A quick read of ObjectiveFS, and it doesn't appear to be a distributed filesystem. It appears to be a single service (log -structured storage on a service) that is backed by S3. Am I wrong? (HopsFS is a distributed hierarchical FS).
If I understand the distinction you're making, then yes, you're wrong. The really beautiful thing about ObjectiveFS is that it's distributed, but the user doesn't really have to be concerned about that. A user can mount the same S3-backed ObjectiveFS filesystem on multiple machines, and they will somehow coordinate their reads and writes to that one S3 bucket, without having to communicate with any central component besides S3 itself and the ObjectiveFS licensing server.
That's not what I meant by a distributed file system. Is the metadata layer of ObjectiveFS distributed - scale-out. Can you add nodes to increase the metadata layer's capacity and throughput, so it can scale to handle millions of ops/sec? That's what I meant by a distributed file system (not just a client server, with a single metadata server).
There is no metadata server. The clients access S3 directly, and keep their own caches of both metadata and data. I don't know how the clients cootrdinate their writes and invalidate their caches, but somehow they do. From my perspective as a user, it just works.
It's conceptually similar to EMR in the way it works. You connect your AWS account and we'll deploy a cluster there. HopsFS will run on top a S3 bucket in your organization.
You get a fully featured Spark environment (With metrics and logging included - no need for cloudwatch). UI with Jupyter notebooks, the Hopsworks feature store and ML capabilities that EMR does not provide.

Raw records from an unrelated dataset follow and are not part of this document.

When the (11-20) surface of CuPt-ordered GaAlAs2 (R3m) (10.2 Å film) is calculated with r²SCAN (remark: doubtful: it includes the strain energy of another functional's geometry), the surface energy is 0.79 J/m².

We ran MACE-MPA-0+D3(BJ) (machine-learned potential) on the (11-20) surface plane of Al2GaP2As (#156) (film thickness 3.9 Å) and found that its surface energy is 0.92 J/m².

We ran GGA-PBE on the (010) surface of Zr2VCoH6 (Amm2) (7.2 Å film) and found that its surface energy is 1.54 J/m².

We ran WC on the (100) surface plane of LiFeP (#129) (film thickness 5.5 Å) (remark: doubtful: it includes the strain energy of another functional's geometry) and found that its surface energy is 1.84 J/m².

We ran SCAN on the (100) surface of NaAlGe (P4/nmm) (6.3 Å film) (remark: doubtful: it includes the strain energy of another functional's geometry) and found that its surface energy is 0.71 J/m².

When the (001) surface plane of IrSi (#198) (film thickness 9.5 Å) is calculated with GGA-PBEsol, the surface energy is 1.60 J/m².

When the (010) surface plane of Fe6Co5Ni (#65) (film thickness 11.9 Å) is calculated with PET-OMat-S (machine-learned potential), the surface energy is 2.28 J/m².

We ran r²SCAN on the (100) surface of CsAuO (Cmcm) (5.8 Å film) and found that its surface energy is 0.22 J/m².

When the (001) surface plane of B1 CsCl (film thickness 13.8 Å) is calculated with LDA (remark: doubtful: it includes the strain energy of another functional's geometry), the surface energy is 0.18 J/m².

When the (11-20) surface of YSeH (P-6m2) (5.7 Å film) is calculated with PET-MAD-S 1.6 (machine-learned potential), the surface energy is 1.19 J/m².

We ran GGA-PBEsol on the (11-20) surface plane of Ga3Al2NP4 (#160) (film thickness 7.5 Å) and found that its surface energy is 0.70 J/m².

We ran r²SCAN on the (111) surface plane of Nb (#229) (film thickness 8.5 Å) (remark: doubtful: it includes the strain energy of another functional's geometry) and found that its surface energy is 2.54 J/m². In experiments on Nb (Im-3m), the mean surface energy is 2.1 J/m² (high temperature, printed temperature unit doubtful).

When the (010) surface plane of PdNiSi2 (#31) (film thickness 16.1 Å) is calculated with SevenNet-0 (machine-learned potential), the surface energy is 1.14 J/m².

When the (11-20) surface plane of Ba2N (#166) (film thickness 3.9 Å) is calculated with r²SCAN, the surface energy is 0.21 J/m².

We ran GGA-PBEsol on the (100) surface plane of Tl2FeGeTe4 (#121) (film thickness 8.2 Å) and found that its surface energy is 0.20 J/m².

When the (100) surface of FeCoPt (Imm2) (5.3 Å film) is calculated with EAM (force field), the surface energy is 2.66 J/m².

When the (100) surface plane of In2GaSb3 (#119) (film thickness 6.8 Å) is calculated with LDA (remark: doubtful: it includes the strain energy of another functional's geometry), the surface energy is 0.61 J/m².

When the (001) surface plane of NiAl2 (#71) (film thickness 12.0 Å) is calculated with r²SCAN (remark: doubtful: it includes the strain energy of another functional's geometry), the surface energy is 1.83 J/m².

When the (010) surface plane of InGa2P3 (#44) (film thickness 11.8 Å) is calculated with GGA-PBE (remark: doubtful: it includes the strain energy of another functional's geometry), the surface energy is 0.73 J/m².

We ran GGA-PBEsol on the (001) surface plane of LuNi4P2 (#136) (film thickness 3.5 Å) and found that its surface energy is 2.10 J/m².

When the (110) surface plane of beta1-NiZn (film thickness 5.8 Å) is calculated with PET-OMat-S (machine-learned potential), the surface energy is 1.59 J/m².

When the (001) surface plane of BaSn (#63) (film thickness 9.4 Å) is calculated with GGA-PBE, the surface energy is 0.51 J/m².

We ran GGA-PBEsol on the (110) surface of LiGaSe2 (I-42d) (4.2 Å film) and found that its surface energy is 0.28 J/m².

We ran SevenNet-l3i5 (machine-learned potential) on the (11-20) surface plane of In2CO (#160) (film thickness 5.5 Å) and found that its surface energy is 1.01 J/m².

We ran SevenNet-0 (machine-learned potential) on the (11-20) surface plane of alpha-MoB2 (#191) (film thickness 9.1 Å) and found that its surface energy is 1.13 J/m².

When the (110) surface plane of rock salt CsF (film thickness 12.8 Å) is calculated with PET-MAD-S 1.6 (machine-learned potential), the surface energy is 0.31 J/m².

We ran LDA on the (100) surface plane of ordered Hf0.5Zr0.5O2 (#59) (film thickness 3.5 Å) and found that its surface energy is 1.21 J/m².

We ran MACE-MPA-0 (machine-learned potential) on the (110) surface of NbP (I41md) (8.2 Å film) and found that its surface energy is 1.85 J/m².

When the (11-20) surface plane of ordered Ga0.5In0.5Sb (#156) (film thickness 4.4 Å) is calculated with LDA, the surface energy is 0.46 J/m².

When the (001) surface plane of pseudobrookite Fe2TiO5 (film thickness 5.1 Å) is calculated with rigid-ion Morse (force field) (remark: not the ground state), the surface energy is 2.68 J/m².

When the (110) surface of ZrSi2 (Cmcm) (10.7 Å film) is calculated with PET-OMat-S (machine-learned potential), the surface energy is 1.70 J/m².

When the (001) surface plane of Li (#225) (film thickness 17.2 Å) is calculated with PET-OMat-S (machine-learned potential), the surface energy is 0.44 J/m².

Q: What does GGA-PBEsol give for S_B in B1 Ir3 Li3 Zr2 [R3m] (site fraction 1/4)?
A: The substitution energy is -0.23 eV.

Task: estimate the GGA-PBEsol result for Mg_Hg in Cd1 Hg2 Te3 [C2] (site fraction 1/8) (remark: doubtful: it includes the strain energy of another functional's geometry).
Answer: substitution energy -1.34 eV

Task: estimate the rev-vdW-DF2 result for Mg substituting for Li in LiAlO2 [P41212] (1 in 8) (remark: doubtful: it includes the strain energy of another functional's geometry).
Answer: substitution energy 2.04 eV

Q: What does PET-OMat-S+D3(BJ) (machine-learned potential) give for Sb_Te (site 3 of 3) in Se1 Te5 [P2] (site fraction 1/20)?
A: The substitution energy is -0.14 eV.

Q: What does GGA-PBEsol give for In_Sn (6-fold site) in Sn7 Zr10 [P3̄1m] (site fraction 1/14)?
A: The substitution energy is 0.93 eV.

Q: What does GGA-PBE give for Sb substituting for Si in FeB-type TiSi [Pnma] (1 in 16)?
A: The substitution energy is 1.91 eV.

Task: estimate the PET-OMat-S (machine-learned potential) result for Fe_V in Mn1 Ta2 V3 [R3̄m] (site fraction 1/12).
Answer: substitution energy -0.11 eV

Task: estimate the GGA-PBE result for C_N (site 1 of 8) in Ge5 Hf1 N8 [Pm] (site fraction 1/16).
Answer: substitution energy 2.27 eV

Q: What does SevenNet-l3i5 (machine-learned potential) give for O_N (site 3 of 6) in Al1 Ga5 N6 [Cm] (site fraction 1/18)?
A: The substitution energy is -1.30 eV.

Q: What does rev-vdW-DF2 give for Sb substituting for S (next to 3 W) in WMoS4 [P-6m2] (1 in 16) (remark: doubtful: it includes the strain energy of another functional's geometry)?
A: The substitution energy is 2.86 eV.

Q: What does r²SCAN give for Ge_As in Al2 As1 Sb1 [P4̄m2] (site fraction 1/8) (remark: doubtful: it includes the strain energy of another functional's geometry)?
A: The substitution energy is 1.73 eV.

Q: What does SevenNet-0 (machine-learned potential) give for Fe substituting for Ni in LaNiBN [P4/nmm] (1 in 8)?
A: The substitution energy is 0.56 eV.

Task: estimate the SevenNet-0+D3(BJ) (machine-learned potential) result for B_Si in silicon(IV) oxide (SiO₂) [I4₁/amd] (site fraction 1/10).
Answer: substitution energy 4.00 eV

Task: estimate the PET-OMat-S+D3(BJ) (machine-learned potential) result for Ge substituting for N in Si2N2O [Cmc21] (1 in 16).
Answer: substitution energy 6.58 eV

Task: estimate the r²SCAN result for Zr_Hf (site 2 of 4) in C2 Hf4 N3 Ti1 [Cm] (site fraction 1/12).
Answer: substitution energy 0.20 eV

Task: estimate the GGA-PBEsol result for Si_In (site 1 of 2) in As5 Ga3 In2 [Cm] (site fraction 1/6) (remark: doubtful).
Answer: substitution energy 0.53 eV

Task: estimate the GGA-PBE result for Sb_Te in sphalerite-type cadmium(II) telluride (site fraction 1/16).
Answer: substitution energy 1.54 eV

Q: What does LAK give for Ta substituting for Mo in TiMo [Pm-3m] (1 in 16) (remark: doubtful: it includes the strain energy of another functional's geometry)?
A: The substitution energy is 0.02 eV.

Q: What does MACE-MPA-0 (machine-learned potential) give for P_Se (site 2 of 2) in Cd3 Se1 Te2 [P3m1] (site fraction 1/6)?
A: The substitution energy is 1.25 eV.

Q: What does PET-OMAD-S+D3(BJ) (machine-learned potential) give for As_Se in antimony selenide iodide (SbSeI) [P2₁/c] (site fraction 1/12)?
A: The substitution energy is 1.01 eV.

Task: estimate the r²SCAN result for Co substituting for Fe in LiFeP [P4/nmm] (1 in 8).
Answer: substitution energy -0.67 eV

Q: What does r²SCAN give for In_Au (site 2 of 2) in Ag3 Au3 Sn2 [Amm2] (site fraction 1/12) (remark: doubtful: it includes the strain energy of another functional's geometry)?
A: The substitution energy is 0.26 eV.

Q: What does SevenNet-l3i5 (machine-learned potential) give for Zn_Sb in Bi1 Sb1 Se1 Te2 [R3m] (site fraction 1/7) (remark: doubtful: it includes the strain energy of another functional's geometry)?
A: The substitution energy is -0.09 eV.

Q: What does PET-OMat-S (machine-learned potential) give for Ag_Pd in Ni1 Pd1 Si2 [Pmn2₁] (site fraction 1/8)?
A: The substitution energy is 2.09 eV.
Simulation summary

cubic perovskite BaO$_{3}$Ti, (001)-plane biaxial strain: -0.8%; DFT (r2SCAN); theoretical density 6.140 g/cm3; average nearest-neighbor distance 2.151 Å; shortest Ba nearest-neighbour distance 2.802 Å; maximum distance from Ba to its first-shell neighbors 2.821 Å; ε$_{⊥}$ (normal to the (001) plane) 0.590 %; vs measured: unstrained BaO3Ti (cubic, Pm-3m): density = 6.017 g/cm³ (above 393 K)
HfMg$_{2}$O$_{6}$Zr (P4/mmm); DFT (PBE); theoretical density 5.036 g/cm3; average nearest-neighbor distance 2.209 Å; lattice parameter a 5.781 Å; c lattice constant 4.087 Å; average nearest-neighbor distance at the 12-coordinate Mg site 2.891 Å
Sc$_{4}$SeTe$_{2}$ (R-3m); DFT (PBEsol); theoretical density 5.186 g/cm3; average nearest-neighbor distance 2.810 Å; lattice parameter a 3.823 Å; c lattice constant 39.00 Å; mean distance between the Sc site and its first-shell neighbors 2.832 Å
Mg4SSe2Te (Pm); DFT (PBEsol); theoretical density 3.217 g/cm3; average nearest-neighbor distance 2.537 Å; lattice parameter a 6.812 Å; lattice parameter b 4.253 Å; c lattice constant 7.390 Å; angle β between the conventional lattice vectors a and c 90.14 deg
N$_{4}$WZn$_{3}$ (P2$_{1}$); DFT (PBEsol); theoretical density 7.281 g/cm3; average nearest-neighbor distance 1.883 Å; lattice parameter a 5.587 Å; lattice parameter b 5.401 Å; c lattice constant 6.592 Å; angle β between the conventional lattice vectors a and c 91.04 deg
MnTe$_{2}$Zn (P-4m2); DFT (PBEsol) (remark: not the ground state); theoretical density 5.393 g/cm3; average nearest-neighbor distance 2.647 Å; lattice parameter a 4.330 Å; c lattice constant 6.167 Å; shortest Zn–X distance (X any atom) 2.636 Å
stannite Cu$_{2}$GeHgS$_{4}$; DFT (PBEsol); theoretical density 5.625 g/cm3; average nearest-neighbor distance 2.300 Å; lattice parameter a 5.463 Å; c lattice constant 10.46 Å; average nearest-neighbor distance at the 4-coordinate Ge site 2.261 Å; vs measured: density = 5.5339 g/cm³ (low-temperature tetragonal, calculated from X-ray cell), a = 5.49 Å
SrSnTi2O6 (Fm-3m); DFT (PBE); theoretical density 5.383 g/cm3; average nearest-neighbor distance 2.136 Å; lattice parameter a 7.890 Å; average nearest-neighbor distance at the 12-coordinate Sn site 2.789 Å
AlIn$_{3}$Sb$_{4}$ (Pm); DFT (r2SCAN); theoretical density 5.291 g/cm3; average nearest-neighbor distance 2.757 Å; lattice parameter a 7.499 Å; lattice parameter b 4.557 Å; c lattice constant 7.885 Å; angle β between the conventional lattice vectors a and c 90.01 deg
MgZrO3 (R3c); DFT (PBE); theoretical density 4.618 g/cm3; lattice parameter a 5.325 Å
NbO$_{4}$Y (P2/c), relaxed from the Pc structure; DFT (PBE); theoretical density 5.458 g/cm3; average nearest-neighbor distance 1.978 Å; lattice parameter a 5.133 Å; lattice parameter b 5.487 Å; c lattice constant 5.339 Å; angle β between the conventional lattice vectors a and c 95.89 deg; vs measured: NbO4Y (C2/c): density = 5.52 g/cm³
O$_{8}$Si$_{3}$Ti (C2/m); DFT (r2SCAN); theoretical density 4.277 g/cm3; average nearest-neighbor distance 1.784 Å; lattice parameter a 8.535 Å; lattice parameter b 5.513 Å; c lattice constant 4.293 Å; angle β between the conventional lattice vectors a and c 90.87 deg
γ-InSe (R3m); PBE+D3(BJ); theoretical density 5.500 g/cm3; average nearest-neighbor distance 2.661 Å; lattice parameter a 4.035 Å; c lattice constant 24.89 Å; shortest In–X distance (X any atom) 2.660 Å; vs measured: density = 5.53 g/cm³ (rhombohedral), a = 4.001 Å (γ, single crystal)
In6P5As (P3m1); DFT (PBE); theoretical density 4.719 g/cm3; average nearest-neighbor distance 2.590 Å; lattice parameter a 4.231 Å; c lattice constant 20.85 Å; average nearest-neighbor distance at the 4-coordinate In site 2.596 Å
AlMn (Pm-3m); DFT-LDA; theoretical density 5.691 g/cm3; average nearest-neighbor distance 2.495 Å; lattice parameter a 2.881 Å; average nearest-neighbor distance at the 8-coordinate Al site 2.495 Å; vs measured: a = 2.98 Å (CsCl type); AlMn (τ (L1_0), P4/mmm): density = 5.2 g/cm³
B2NSb (P-6m2); rev-vdW-DF2; theoretical density 4.196 g/cm3; average nearest-neighbor distance 1.933 Å; lattice parameter a 3.348 Å; average nearest-neighbor distance at the 3-coordinate Sb site 1.933 Å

DFT results

When HfCl4 adsorbed on a full inhibitor layer of benzotriazole (bound by benzotriazole → C6H5N3*; 1.9 per nm²) on pristine Ru(0001) (lateral cell area: 1.57 nm²) is calculated with transition-state theory on optB88-vdW//r2SCAN+rVV10 (remark: not checked against measurements; with estimated vibrations), the Arrhenius activation energy for molecular desorption (250 °C) is 2.24 eV, the base-10 logarithm of the rate constant for desorption of the intact molecule in s⁻¹ at 150 °C is -9.1, the base-10 logarithm of the rate constant for desorption of the intact molecule in s⁻¹ at 250 °C is -4.0 and the base-10 logarithm of the rate constant for desorption of the intact molecule in s⁻¹ at 350 °C is -0.5.

When wurtzite-structure AlN with 4.17% of its cation sites occupied by Cr (zero external stress, random alloy modelled by one Al46Cr2N48 SQS, no domain walls) is calculated with r2SCAN (remark: not checked against measurements), the C11 is 374 GPa, the C12 is 162 GPa, the C13 is 112 GPa, the C33 is 359 GPa and the C44 is 119 GPa.

When the fcc Cu(111)/hcp Ti(0001) (4 atomic layers)/fcc Cu(111) stack (films in order from the bottom, supercell of 4/3/4 surface cells, strained ≤ 0.4% to match, close-packed rows of each film at 30° then 30° to those of the film below, lower and upper leads as twin variants) is calculated with LAK + Landauer transport (remark: the same calculation in r2SCAN missed its lab check on sharp joins of pure metals; an idealized interface), the area-specific resistance is 5.56 fΩ m², the mean reflection coefficient for electrons is 86.1 % and the area-normalised Landauer conductance, G/A is 0.1549 ×10¹⁵ S/m².

When the gas-phase dissociation InH(NH2) → In(NH2) + H is calculated with ωB97M-V//ωB97X-D3(BJ) (remark: not checked against measurements), the bond dissociation energy D_0 is 1.09 eV.

When aniline adsorbed on Mo(110), with half a layer of O in threefold hollows (2×1) (1.12 nm² cell) is calculated with transition-state theory on optB88-vdW//r2SCAN+rVV10 (remark: not checked against measurements), the Arrhenius activation energy for molecular desorption (250 °C) is 1.23 eV, the base-10 logarithm of the rate constant for desorption of the intact molecule in s⁻¹ at 150 °C is 3.3, the base-10 logarithm of the rate constant for desorption of the intact molecule in s⁻¹ at 250 °C is 6.1, the base-10 logarithm of the rate constant for desorption of the intact molecule in s⁻¹ at 350 °C is 8.0 and the base-10 logarithm of the rate constant for desorption of the intact molecule in s⁻¹ at 450 °C is 9.3.

When a perovskite-type SrTiO3/SrHfO3 superlattice with (111) interfaces (2 and 2 cation planes in turn, stress-free, space group Pc, pseudocubic axes a ≤ b ≤ c, single domain at 0 K and fixed strain) is calculated with LDA (remark: the same calculation in r2SCAN+rVV10 missed its lab check; omits the quantum motion that keeps real SrTiO3 non-polar), the smallest principal static dielectric constant εs,min is 57.0, the middle eigenvalue of ε_static is 81.1 and the static dielectric constant εs (largest principal component) is 99.3.

When the second transition state in the aqueous oxidation of the Si-H bond of Si(NH2)3-H (a cluster model of hydrogen-rich nitride or polysilazane) by peracetic acid (3 further explicit waters, etchant at 1 mol/L, multistep oxidation; at this point: H-O forms, Si-H breaks and O-O breaks) is calculated with ωB97M-V/SMD//B3LYP-D4, the WBI(Si–H_leaving) is 0.55, the central Si atomic charge (IAO) is 1.58 e and the IAO atomic charge on the departing H atom is -0.16 e.

We ran r2SCAN+rVV10 on a shorted capacitor of tetragonal (P4mm) PbTiO3 (001) between RuO2-ended SrRuO3(001) electrodes (25 cation planes thick, ending in PbO, cubic perovskite SrRuO3 strained to fit the film, abrupt single-domain model, at the interface that the polarization points toward) (remark: not checked against measurements) and found that its Pb(film)–Ru(electrode) contacts per unit interface area is 26.6 per nm², its closest Pb(film)···Ru(electrode) contact is 3.26 angstrom, its average Pb(film)–Ru(electrode) contact distance is 3.26 angstrom, its Pb(film)–Sr(electrode) contacts per unit interface area is 6.6 per nm², its closest Pb(film)···Sr(electrode) contact is 3.85 angstrom and its average Pb(film)–Sr(electrode) contact distance is 3.85 angstrom.

When cyclopentadienyl on RhAl(110) with mixed Al–Rh termination (simulation cell of 1.77 nm² in the surface plane) is calculated with optB88-vdW//rev-vdW-DF2 (remark: not checked against measurements; a forced packing, past saturation), the adlayer formation energy per adsorbate at 4.5/nm², with gaseous CH4 and H2 as reference states is 5.66 eV.

We ran r2SCAN on an O atom (bonded to 2 In and 1 Ga; 3.32 Å from the defect) at an O vacancy holding one H (charge -1; as H on metal; the missing O was bonded to 2 In and 1 Ga; nearest metals Ga at 2.0 Å, In at 2.6 Å, In at 2.9 Å, Ga at 2.9 Å and Zn at 3.3 Å) in InGaZnO4 (amorphous, low density, 5.53 g/cm³) (remark: not checked against measurements; a learned potential made the glass; metals trap two of the electrons, and in HSE06 such forms are almost never as stable as charge +1; without the cell's charged background, about 0.2 eV higher per unit of positive charge; with the core hole its sign may differ) and found that its O 1s XPS binding energy shift (initial-state approximation) referenced to the mean of all O sites in the defect-free film is -0.10 eV and its O 1s binding energy shift in the initial-state approximation, relative to the same atom without the defect is 0.42 eV.

When a surface Ir atom (bonded to 9 Ir, and to N of the adsorbate; 1.0 Å below the adsorbate-free surface's top heavy atom; one of 2 alike) beside intact adsorbed Sn(NMe2)4 on (2×2) phase of fcc-site O on Ir(111) at 1/4 ML coverage (adsorbed at an areal density of 0.98/nm²) is calculated with PBEsol ΔSCF on r2SCAN+rVV10 geometries (remark: its lab check passed, but had no case like this; partly dissociated, with a bond stretched by over 18%), the Ir 4f7/2 core-level binding energy relative to EF (calibrated against one experimental peak) is 60.47 eV and the ΔBE(Ir 4f7/2) vs. the substrate peak is -0.34 eV.

When an unsupported w-AlN(0001) film (P6_3mc, 4 cation layers) (2×2 slab, positive and negative faces covered with OH⁻ and H⁺, respectively, at 3 per 33 Å² each) is calculated with r2SCAN+rVV10 (remark: not checked against measurements), the ⟨M–N⟩ bond length of 4-coordinated N at the positive polar (P⁺) termination is 1.95 angstrom, the average q_Bader of N bound to 4 cations (P+ face) is -2.34 e, the avg. NH–cation bond length (CN 3, positive polar face) is 1.97 angstrom, the Bader charge averaged over NH species bonded to 3 cations at the surface with positive bound charge is -1.59 e, the ⟨M–O⟩ bond length of 3-coordinated O at the positive polar (P⁺) termination is 1.92 angstrom and the average q_Bader of O bound to 3 cations (P+ face) is -1.69 e.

Yeah, https://hopsworks.ai is an alternative to EMR that includes HopsFS out-of-the-box. You get $4k free credits right now - it includes Spark, Flink, Python, Hive, Feature Store, GPUs (tensorflow), Jupyter, notebooks as jobs, AirFlow. And a UI for development and operations. So kind of like Databricks with more of a ML focus, but still supporting Spark.
You could but I would do thorough real-world benchmarks.
EMRFS has dozens of optimisations for Spark/Hadoop workloads e.g. S3 select, partitioning pruning, optimised committers etc and since EMR is a core product it is continually being improved. Using HopsFS would negate all of that.